On Tuesday, the We Shall Overcome Foundation, a nonprofit group that works with orphans and the poor, sued the music publishers who control “We Shall Overcome,” seeking a declaratory judgment that the song is not under copyright and is in the public domain.

The case, which was filed at U.S. District Court in Manhattan, also asks for the return of an unspecified amount of licensing fees that the publishers, the Richmond Organization and Ludlow Music, have collected.

According to the lawsuit, “We Shall Overcome” is an adaptation of a spiritual called “We Will Overcome,” which was first mentioned in print in 1909 in The United Mine Workers Journal.
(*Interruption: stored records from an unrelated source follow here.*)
According to ML-DFT-HSE06, the (100) surface of Cs2CaCl4 [Pnma] (from the bulk band edges) has an ionization potential (IP) of 7.32 eV.

At the ML-r2SCAN+U level, FeMg3Si4O12 (010) [Pm, #6] (from the bulk band edges) shows an ionization potential (IP) of 5.13 eV.

At the ML-r2SCAN+rVV10 level, GaBiY2S6 (100) [P2_1/m, #11] (from the bulk band edges) shows an ionization potential (IP) of 5.58 eV.

According to ML-DFT-HSE06, Co4InAgSe8 (110) [F-43m, #216] (from the bulk band edges) has an ionization potential (IP) of 5.69 eV.

According to ML-DFT-HSE06, Sc5RbSe8 (131) [C2/m, #12] (from the bulk band edges) has an ionization potential (IP) of 5.52 eV.

According to ML-DFT-HSE06, kagome-staircase V2Ni3O8 (010) (from the bulk band edges) has an ionization potential (IP) of 8.49 eV.

At the ML-DFT-r2SCAN level, InLaO3 (100) [Pnma, #62] (from the bulk band edges) shows an ionization potential (IP) of 6.10 eV.

According to ML-DFT-HSE06, Nd7O17Se4Cl3 (100) [P-1, #2] (from the bulk band edges) (remark: 4f levels left out) has an ionization potential (IP) of 7.36 eV.

According to ML-DFT-r2SCAN, IrTiLi4O6 (101) [C2, #5] (from the bulk band edges) has an ionization potential (IP) of 4.32 eV.

According to ML-DFT-r2SCAN, the (001) surface of Ra2ZrTiO6 [P1] (from the bulk band edges) has an ionization potential (IP) of 4.17 eV.

At the ML-DFT-HSE06 level, WTeSe (20-21) [P6_3mc, #186] (from the bulk band edges) shows an ionization potential (IP) of 5.03 eV.

According to ML-DFT-r2SCAN, the (10-10) surface of La3CuTeS7 [P63] (from the bulk band edges) has an ionization potential (IP) of 5.15 eV.

According to ML-DFT-r2SCAN, the (201) surface of Ca2BeSi2O7 [P-421m] (from the bulk band edges) has an ionization potential (IP) of 6.94 eV.

According to ML-DFT-HSE06, VBO4 (110) [I4_1/amd, #141] (from the bulk band edges) has an ionization potential (IP) of 9.13 eV.

According to ML-DFT-r2SCAN, W2Zr3Gd2O15 (104) [P4/mmm, #123] (from the bulk band edges) has an ionization potential (IP) of 6.98 eV.

According to ML-DFT-HSE06, CuCNH2S2 (001) [P2_12_12_1, #19] (from the bulk band edges) has an ionization potential (IP) of 5.54 eV.

At the ML-DFT-HSE06 level, the (110) surface of Cd3TeS2 [Fdd2] (from the bulk band edges) shows an ionization potential (IP) of 6.18 eV.

According to ML-DFT-HSE06, PbSbF7 (10-2) [P-1, #2] (from the bulk band edges) has an ionization potential (IP) of 9.82 eV.

According to ML-DFT-HSE06, the (11-20) surface of Li2O2 [P-62m] (from the bulk band edges) has an ionization potential (IP) of 5.19 eV.

At the ML-r2SCAN+rVV10 level, LaTe2O5Br (110) [I4/mmm, #139] (from the bulk band edges) shows an ionization potential (IP) of 6.54 eV.

According to ML-DFT-r2SCAN, ZnSb2O6 (12-32) [R3, #146] (from the bulk band edges) has an ionization potential (IP) of 8.22 eV.

At the ML-DFT-r2SCAN level, Ba5Ru2O11 (100) [C2/c, #15] (from the bulk band edges) shows an ionization potential (IP) of 3.28 eV.

At the ML-DFT-HSE06 level, Ca2OH5 (131) [C2/m, #12] (from the bulk band edges) shows an ionization potential (IP) of 5.54 eV.

At the ML-r2SCAN+U level, the (11-1) surface of AgNi(GeO3)2 [C2/c] (from the bulk band edges) shows an ionization potential (IP) of 6.87 eV.

According to ML-r2SCAN+rVV10, Ag2S2O5 (201) [Cm, #8] (from the bulk band edges) has an ionization potential (IP) of 6.06 eV.

At the ML-DFT-HSE06 level, the (001) surface of BaGa4O7 [C2/c] (from the bulk band edges) shows an ionization potential (IP) of 7.20 eV.

According to ML-r2SCAN+rVV10, the (11-1) surface of Na2Cd3S6 [C2] (from the bulk band edges) has an ionization potential (IP) of 5.13 eV.

According to ML-DFT-r2SCAN, MgSrB2O5 (210) [Pbca, #61] (from the bulk band edges) has an ionization potential (IP) of 6.73 eV.

According to ML-DFT-r2SCAN, the (100) surface of YTeSb [F-43m] (from the bulk band edges) has an ionization potential (IP) of 4.64 eV.

According to ML-DFT-r2SCAN, NbBiO4 (0001) [R3, #146] (from the bulk band edges) has an ionization potential (IP) of 5.85 eV.

At the ML-DFT-HSE06 level, InCaNaBr6 (11-20) [P-31c, #163] (from the bulk band edges) shows an ionization potential (IP) of 8.06 eV.

According to ML-DFT-HSE06, the (110) surface of RbVF4·2H2O [C2/c] (from the bulk band edges) has an ionization potential (IP) of 5.81 eV.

According to ML-r²SCAN, the a-SiO₂/a-HfO₂ interface with Ac–Ce oxide interlayer (cation ratio 50:50) (remark: a learned potential made the glass; this method failed a lab check; the HfO2 is largely crystalline) has a change in threshold voltage of -0.540 V.
According to ML-r²SCAN+rVV10, Cr-H-Pt glass (32 at.% H and 27 at.% Pt, balance Cr, mass density 2.401 g cm⁻³) (remark: a learned potential made the glass) has an E-modulus of 153 GPa.
According to ML-r²SCAN, rhombohedral Ca₂Ni₃Ir (space group R3̄m, #166) has an estimated band gap of 0.00 eV.
According to ML-r²SCAN, monoclinic Ba₈PtAg₂ (space group C2/m, #12) has a free-carrier plasma frequency of 1.59 eV.
At the ML-r²SCAN+rVV10 level, Sr3Bi2O (space group Pbam) shows an average electron effective mass of 0.36 m0.
According to ML-r²SCAN+rVV10, tetragonal Hf₆Co₂RhSe₁₀ (space group I4/m, #87) has a G-modulus of 38.2 GPa.
According to ML-BEEF-vdW, on RPBE's structures, the orthorhombic UAu₄Ga₂(110) surface (space group Cmmm, #65) has a ΔE_ads of C* (DFT, BEEF-vdW) of 3.07 eV.
According to ML-r²SCAN+rVV10 with HSE06 band edges, a Pd(111) contact to single-layer Bi₂Se₃ (remark: this method failed a lab check) has a Φ_Bn of -0.49 eV.
At the ML-r²SCAN level, tetragonal EuRh₂B₂N (space group I4/mmm, #139) shows an estimated band gap of 0.00 eV.
According to ML-r²SCAN+rVV10, Si₂₄.₉Lu₁₀.₆B₂.₃O₄₈.₆N₁₃.₇ glass (remark: a learned potential made the glass) has a material density of 4.42 g/cm^3.
According to an ML model of a learned potential, S-As-Te glass (24 at.% As and 11 at.% Te, balance S) has a mass density ρ_m of 3.14 g/cm^3.
At the ML-RPBE level, the orthorhombic SrPtCu(101) surface (space group Imma, #74) shows a DFT-RPBE adsorption energy E_ads of O of -0.52 eV.
At the ML-r²SCAN with HSE06 band edges level, ScIr₂ deposited on GaP(110) (remark: this method failed a lab check) shows a Φ_Bn of 1.04 eV.
At the ML-r²SCAN level, the rhombohedral MgCr₆S₈(112̄0) surface (space group R3̄, #148) shows an E_ads(O) from r2SCAN of -0.07 eV.
According to ML-r²SCAN+rVV10, Bi-N-H glass (37 at.% N and 17 at.% H, balance Bi, mass density 2.090 g cm⁻³) (remark: a learned potential made the glass) has an E_form of 0.05 eV per atom.
According to ML-HSE06 with spin–orbit coupling, the Cd₀.₃₇₅Mg₀.₆₂₅S₀.₉₃₇₅Te₀.₀₆₂₅/AlGaAs (Al content 37.5%) heterojunction, pseudomorphic on GaSb(001) (remark: this method failed a lab check) has a valence band discontinuity ΔE_v (positive if higher in Cd₀.₃₇₅Mg₀.₆₂₅S₀.₉₃₇₅Te₀.₀₆₂₅) of -1.39 eV.
According to ML-r²SCAN, Ba6Ca4Zn2Au3 (space group I-4m2) has an electron-phonon resistivity at 300 K of 114 μΩ cm.
At the ML-r²SCAN with hybrid band edges level, Si₀.₈Mg₀.₂O₁.₈ in contact with Si₃Ge (remark: a learned potential made the glass; this method failed a lab check) shows a conduction band discontinuity (Si₀.₈Mg₀.₂O₁.₈ minus Si₃Ge) of 3.05 eV.
At the ML-r²SCAN+rVV10 with HSE06 band edges level, tetragonal Y₂BiO₂(101)/cubic SrTiO₃(110) (remark: this method failed a lab check) shows a Φ_Bn of 0.11 eV.
At the ML-r²SCAN+rVV10 level, orthorhombic MgCd₂NiP₂Cl₂ (space group I2₁2₁2₁, #24) shows a G-modulus of 12.4 GPa.
According to ML-r²SCAN+rVV10 with HSE06 band edges, P63/mmc Mg(10-11) on Pnma BaCO3(100) (remark: this method failed a lab check) has a Φ_Bn of 1.63 eV.
At the ML-r²SCAN with HSE06 band edges level, interstitial O in GeBPO5 (space group C2) (in the growth that favours it most) (remark: further charges may be stable) shows a midgap formation energy of 1.56 eV.
At the ML-r²SCAN+rVV10 level, Se-S-Ge-Si glass (21 at.% S, 17 at.% Ge and 6 at.% Si, balance Se) (remark: a learned potential made the glass) shows a material density of 3.56 g/cm^3.
According to ML-r²SCAN, Zr₂Ga deposited on O-terminated diamond(111) has an interface energy of -6.33 J m-2.
According to ML-r²SCAN, cubic RbVN₂ (space group Fd3̄m, #227) has an average electron effective mass of 0.39 m0.
According to ML-r²SCAN+rVV10, perovskite LaRhO₃(110) with a hexagonal ScB₂(101̄1) overlayer (remark: this method failed a lab check) has an interface separation energy of 3.60 J m-2.
According to ML-r²SCAN, a dilute Al impurity in Ag has a solution energy E_sol (elemental solute reference) of -0.16 eV.
According to ML-r²SCAN, orthorhombic La₃Cu₃Ga₈ (space group Immm, #71) has an estimated band gap of 0.00 eV.
At the ML-r²SCAN level, NiCuAl (space group Pnma) shows an enthalpy of formation of -0.35 eV per atom.
At the ML-r²SCAN+D3 level, amorphous Ge38Si6S56 (remark: a learned potential made the glass) shows an E_form of -0.29 eV per atom.
At the ML-r²SCAN+rVV10 with HSE06 band edges level, a PdBi₂ contact to single-layer MoSi₂N₄ (remark: this method failed a lab check) shows a Φ_Bn of 0.16 eV.
According to ML-r²SCAN+U, tetragonal Ba₂Cr₂As₄O₁₁ (space group I4/mcm, #140) has a bulk modulus of 51.9 GPa.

By midcentury it was firmly established as a protest hymn, and its role as an anthem of the civil-rights movement led the Library of Congress to declare it “the most powerful song of the 20th century.”

Pete Seeger, who was associated with the song for decades, published a version of “We Will Overcome” in 1948, in a periodical called People’s Songs, and said it was unknown exactly how “Will” became “Shall” in the song’s title. (“It could have been me with my Harvard education,” Seeger wrote.)

Ludlow, the publisher, filed a copyright registration for “We Shall Overcome” in 1960, but the lawsuit claims that this registration covers only an arrangement of the song and some verses. The lawsuit cites a study by a musicologist stating this version of the song is essentially the same as the one published in 1948, whose copyright — if it was ever valid — would have expired in 1976.

The lawsuit began with an effort to license the song for a film. According to the lawsuit, the We Shall Overcome Foundation contacted the publishers several times for permission to use “We Shall Overcome” in a planned documentary about the song but was rejected.